### Extract ###

The Supreme Court considered an appeal filed by the Revenue against the Bombay High Court’s judgment which had set aside an assessment order passed under the faceless assessment regime on the ground of non-compliance with the mandatory procedure prescribed under Section 144B of the Income-tax Act, 1961.

The dispute arose because the assessment order dated 13 May 2021 was passed without issuing a show-cause notice along with a draft assessment order, despite the proposed assessment involving a variation prejudicial to the assessee.

Before the Bombay High Court, the assessee challenged the assessment order on the ground that the mandatory requirement under Section 144B(1)(xvi)(b) had not been followed.

In its affidavit, the Revenue admitted that no draft assessment order had been issued. It explained that the Assessment Unit had finalized the assessment because the Risk Unit had not indicated that a show-cause notice or draft assessment order should be issued. The Revenue further contended that issuance of a draft assessment order was not mandatory and depended upon the Risk Unit’s recommendation.

The Bombay High Court rejected this contention. It observed that it had consistently held that the provisions of Section 144B are mandatory. Under Section 144B(1)(xvi)(b), where a variation prejudicial to the assessee is proposed, issuance of a draft assessment order is compulsory.

Since it was undisputed that no draft assessment order had been issued, the High Court held that there was non-compliance with the mandatory procedure prescribed under Section 144B. Referring to Section 144B(9), it held that failure to comply with the prescribed procedure rendered the assessment order non est.

Accordingly, the High Court quashed and set aside:

  • the assessment order dated 13 May 2021;
  • the consequential demand notice; and
  • the penalty notice issued on the same date.

The High Court clarified that it had expressed no opinion on the merits of the assessment and left it open to the Revenue to take further steps in accordance with law.

The Revenue challenged the High Court’s decision before the Supreme Court.

Before the Supreme Court, the Revenue argued that the High Court should not have entertained the writ petition under Article 226 against the assessment order. It further submitted that even if there had been a breach of the principles of natural justice because no show-cause notice with a draft assessment order had been issued, the appropriate course was to remand the matter to the Assessing Officer with liberty to pass a fresh assessment order after complying with Section 144B.

The Supreme Court held that since the assessment order had admittedly been passed without issuing the mandatory show-cause notice together with the draft assessment order under Section 144B, the High Court had committed no error in holding that the assessment order could not stand.

However, the Supreme Court also observed that the Faceless Assessment Scheme had been introduced recently, and therefore the Revenue should have been given an opportunity to correct the procedural lapse.

Accordingly, while affirming the finding that the mandatory procedure under Section 144B had not been followed, the Supreme Court modified the High Court’s judgment.

###

* [Work instructions] From the account of the faceless assessment appeal, list the three items that the Bombay High Court quashed and set aside.

### Recorded information ###

Relaxed surfaces of La3Ni3Sb4 (I-43d)

Miller indices refer to the conventional cell with roughly a = 9.8 Å. A slab's termination, or an adsorbate's site, needn't be the most stable one. Unless it was free, the lattice is the bulk crystal's, which may come from another functional.

A (411) slab (30 La, 30 Ni and 40 Sb atoms), relaxed in r2SCAN with the first 40 atoms held:
100
Lattice="13.8182 0 0 -6.9091 14.6564 0 0 0 28.3575" pbc="T T F"
Sb 6.909 3.975 12.003
Ni 11.227 0 12.426
La 6.045 7.328 12.426
Sb 3.455 5.317 12.477
Sb 11.38 2.682 12.612
Sb 7.925 10.01 12.612
Ni -1.727 11.807 12.714
La 5.182 11.807 12.714
Ni 6.045 1.628 13.002
La -2.591 8.957 13.002
Sb 6.909 14.561 13.154
Sb 3.455 1.245 13.628
La 0.864 3.257 13.578
Ni 2.591 10.585 13.578
Sb -1.016 5.939 13.764
Sb 2.439 13.267 13.764
La 1.727 7.735 13.865
Ni 8.636 7.735 13.865
La 9.5 4.885 14.153
Ni 7.773 12.214 14.153
Sb 0 10.489 14.306
Ni 4.318 6.514 14.729
La -0.864 13.842 14.729
Sb -3.455 11.831 14.78
Sb 7.925 1.868 14.915
Sb 4.471 9.196 14.915
Ni -1.727 3.664 15.017
La 5.182 3.664 15.017
La 11.227 0.814 15.305
Ni -0.864 8.142 15.305
Sb 6.909 6.418 15.457
Ni 2.591 2.443 15.881
Sb -3.455 7.759 15.931
La 7.773 9.771 15.881
Sb 2.439 5.125 16.067
Sb 5.893 12.453 16.067
La -5.182 14.249 16.168
Ni 1.727 14.249 16.168
Ni 7.773 4.071 16.456
La 2.591 11.399 16.456
Sb 3.724 4.102 8.248
Sb 0.731 11.373 8.225
Ni 4.539 1.737 8.268
La -1.735 13.392 8.284
Sb 7.016 1.394 8.515
La 4.166 10.771 8.651
Sb 2.459 0.289 9.022
La 7.299 4.724 9.011
Sb 5.743 7.666 9.043
Ni -4.372 12.324 9.315
La 8.563 9.259 9.466
Sb 6.939 12.04 9.515
Ni 0.856 13.794 9.487
La 2.662 6.702 9.609
Ni 1.671 9.54 9.654
La 13.112 0.619 10.103
Sb 1.097 3.535 10.212
Sb -2.458 10.808 10.234
Sb 3.38 13.549 10.166
Ni 5.135 5.276 10.263
Ni -2.547 8.266 10.479
Ni 6.041 9.82 10.642
La -1.678 5.205 10.661
Sb -0.063 7.977 10.659
La 4.34 2.359 10.822
Sb 9.327 6.718 11.277
Ni 1.621 1.243 11.416
Sb 3.52 9.354 11.435
La 0.946 11.486 11.415
Sb -1.039 14.098 11.44
Ni 9.431 4.166 11.549
La 8.615 1.217 11.645
Ni 0.877 5.695 11.769
La -4.297 13.075 11.834
Sb 0.036 2.352 16.833
La -0.844 5.605 16.952
Sb 10.315 3.672 17.13
Ni -2.473 13.09 17.093
Sb 4.407 0.954 17.217
La -1.686 10.252 17.156
Ni 5.889 14.652 17.398
Sb 0.897 8.336 17.495
Ni 5.875 2.872 17.602
La 4.371 7.482 17.609
Ni 5.27 10.401 17.578
Ni 9.25 9.296 17.925
Sb 0.038 12.968 17.859
La 7.978 1.524 18.225
La 8.493 6.226 18.202
Ni 2.054 6.22 18.319
Sb -4.241 11.786 18.381
Sb 3.577 14.124 18.388
Ni 1.209 10.678 18.483
La 2.711 3.251 18.656
Sb 6.936 9.024 19.112
La 6.452 12.247 19.19
Sb 5.955 4.422 19.47
Sb 3.492 11.265 19.47
Ni 5.798 6.899 19.756
Sb 3.522 5.864 20.376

###

* [Exercise response]
- the assessment order dated 13 May 2021
- the consequential demand notice
- the penalty notice issued on the same date